A high demand for houses and a limited supply of sellers willing to part with their homes have driven housing prices up nationwide, with Las Vegas home prices growing at nearly double the U.S. rate.

The Standard & Poor’s/Case-Shiller home price index released Tuesday showed that Las Vegas home prices grew 20.6 percent since March of last year.

Las Vegas ranked No. 3 in growth, coming in after Phoenix, whose prices rose by 22.5 percent, and San Francisco with 22.2 percent.

U.S. home prices increased by 10.9 percent in March compared with a year ago, making it the biggest growth since April 2006.
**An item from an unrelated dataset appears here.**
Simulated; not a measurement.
{"formula": "YbHf2Ir3", "space_group": "P4/mmm", "property": "orbital make-up of the electronic states", "method": {"name": "r²SCAN, with Löwdin's projections of the states", "program": "our DFT code", "known_error": "In our tests on 61 crystals, our DFT code and VASP agreed within 0.05 eV on a centre and 1 point on a share nine times in ten, but another choice of orbitals often changes a share by 10 to 60% of itself, and typically moves a centre by 0.1 eV, or by 0.3 for an early metal's d and 0.7 for a metal's p."}, "notes": ["Our DFT code projects the states on free atoms' orbitals, made orthogonal by Löwdin's method, and our own script averages over energy, so counts and shares are approximate.", "The values leave out spin–orbit coupling.", "The remaining notes are on the crystal's structure and ground state.", "r²SCAN binds trivalent Yb too weakly, by about 0.6 eV for each Yb atom beyond its usual error, and divalent YbCl₂ by 0.4, in our tests against measurement. It also puts Yb's filled 4f levels too high, which narrows the gap of a compound of divalent Yb or closes it."], "caution": "The crystal's structure or ground state is in some doubt; see the notes after the results.", "structure": {"cell": {"a": 3.216, "c": 10.552}, "sites": [["Yb", "1a", 0, 0, 0], ["Hf", "2g", 0, 0, 0.3373], ["Ir", "1d", 0.5, 0.5, 0.5], ["Ir", "2h", 0.5, 0.5, 0.1949]], "relaxed_in": "r²SCAN", "starting_structure": "a guess, made by putting other elements into another crystal's structure, and relaxing or resizing it with learned potentials"}, "values": {"filled_shells": null, "shares_at_the_fermi_level_percent": null}, "ground_state": {"method": "r²SCAN", "program": "our DFT code", "energy_above_hull_meV_per_atom": 20, "magnetic_order": "antiferromagnetic"}, "notes_on_the_results": {"notes": ["A run for this analysis departs from the ground state's: a moment differs by 0.62 μB. So one of the two isn't converged, or they are in different states. For that reason its figures, which follow, don't count as the crystal's values. Filled states per atom, of the shells that this analysis covers, with their centre, and in brackets their mean energies around the 10% and the 90% mark: Yb 5d, 2.0 electrons at −2.96 eV (−5.67 to −0.82); Yb 4f, 13.6 electrons at −0.58 eV (−1.00 to −0.22); Hf 5d, 2.9 electrons at −3.87 eV (−5.76 to −1.35); Ir 5d, 8.0 electrons at −3.34 eV (−5.08 to −1.70). Energies are from the Fermi level, and states are counted down to −12 eV, or −17 for Yb 5d and Hf 5d. A shell may have gaps between its marks, and a little weight in a distant band can pull either one far out. The d shell of Yb is wide enough to take in part of its neighbours' states, so its count can be too high.", "A run for this analysis departs from the ground state's: a moment differs by 0.62 μB. So one of the two isn't converged, or they are in different states. For that reason its figures, which follow, don't count as the crystal's values. States at the Fermi level, per eV and per atom of each element: Yb 5d 0.185, Yb 4f 2.616, Hf 5d 0.308 and Ir 5d 0.417. So the states there are 4% Yb 5d, 52% Yb 4f, 12% Hf 5d, 25% Ir 5d and 7% in other orbitals. The d shell of Yb is wide enough to take in part of its neighbours' states, so its share can be too high. All the states, of both spins, per eV and atom: 0.839 at the Fermi level. Below it they average 1.910 over 0.3 eV and 1.842 over 1.5 eV, and above it 0.773 and 0.786. Within 1.5 eV of the Fermi level, and averaged over about 0.1 eV, that density is highest (4.42) at −0.70 eV, and stays above half of that from −0.83 to −0.48 eV. It is lowest (0.48) at the lower end of that range.", "The remaining notes are on the crystal's structure and ground state.", "DFT often gives a metal weak moments that the real one lacks, so this one's may not be real.", "Spin–orbit coupling takes the ground state's density of states at the Fermi level from 0.84 to 1.11 per eV per atom. So large a change may come from a sharp peak, and is then unreliable."]}, "run_times": {"this_property": ["Our DFT code, r²SCAN single point with density of states, 2 runs (12 atoms, 1,600-point k-mesh for the density of states, spin-polarised): 3.3 min (867 k-points) and 5.1 min (363 k-points) on 16 vCPUs (Intel Xeon)."]}}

Fifteen of the 20 cities in the report showed a gain from February to March, up from 11 in the previous month. Twelve showed double-digit annual growth.

All 20 cities in the report, which covers roughly half of U.S. homes, showed annual price increases for the third month in a row.

The slowest growth was 2.6 percent in New York, 4.8 percent in Cleveland and 6.7 percent in Boston. David Blitzer, chairman of S&P’s index committee, said in the report that these numbers were still “substantial.”

Blitzer also said trends such as housing starts and permits and sales of new and existing homes confirmed the increase in housing prices, but “the larger than usual share of multifamily housing, a large number of homes still in some stage of foreclosure and buying-to-rent by investors suggest that the housing recovery is not complete.”

The index, published the last Tuesday of each month, compares prices with those from January 2000 to create a three-month moving average with a two-month delay. The monthly numbers aren’t seasonally adjusted and may reflect the start of the spring buying season.

The high demand among people looking to purchase and the short supply of houses on the market have driven up home prices especially in the Las Vegas Valley.

Realtor Ken Blumberg of Horizon Realty Group said competition for housing in Las Vegas is keen. He described the increase in the number of buyers as a “mixed market.”

“There’s a demand from all fractions of the market,” he said. “People looking to buy a first home. People looking to buy a second home or a vacation home. There’s been a strong demand from investors.”

Blumberg said families have had difficulty buying homes because they can’t compete with cash offers from investors.

He also pointed to the lack of sellers willing to put their homes on the market as another reason for buyers’ troubles.

“Most sellers seem to be waiting, and I’m not sure if that’s because they think prices are going to go up and they think it’ll be a better sell in a year,” Blumberg said. “But I think it’s also a lot of people who aren’t paying their mortgage and are going to ride it out for as long as they can.”

Separately, the median price of a new home in Las Vegas soared nearly 20 percent in the past year, and a housing analyst said Tuesday that prices will climb even more by January.

Dennis Smith, president of Home Builders Research in Las Vegas, said in his Las Vegas Housing Market Letter that the median new-home price was $238,820 in April, a 19.2 percent jump compared with a year ago.

What’s more, the cost of raw residential land in good locations has more than doubled in the past six months, to as much as $400,000 per acre. Those higher land prices mean new-home prices could reach $250,000 by early 2014, Smith wrote in his newsletter.

Rising prices haven’t yet deterred buyers. Builders closed on 2,279 units from January through April, an 86 percent increase from 1,225 closings in the same period of last year.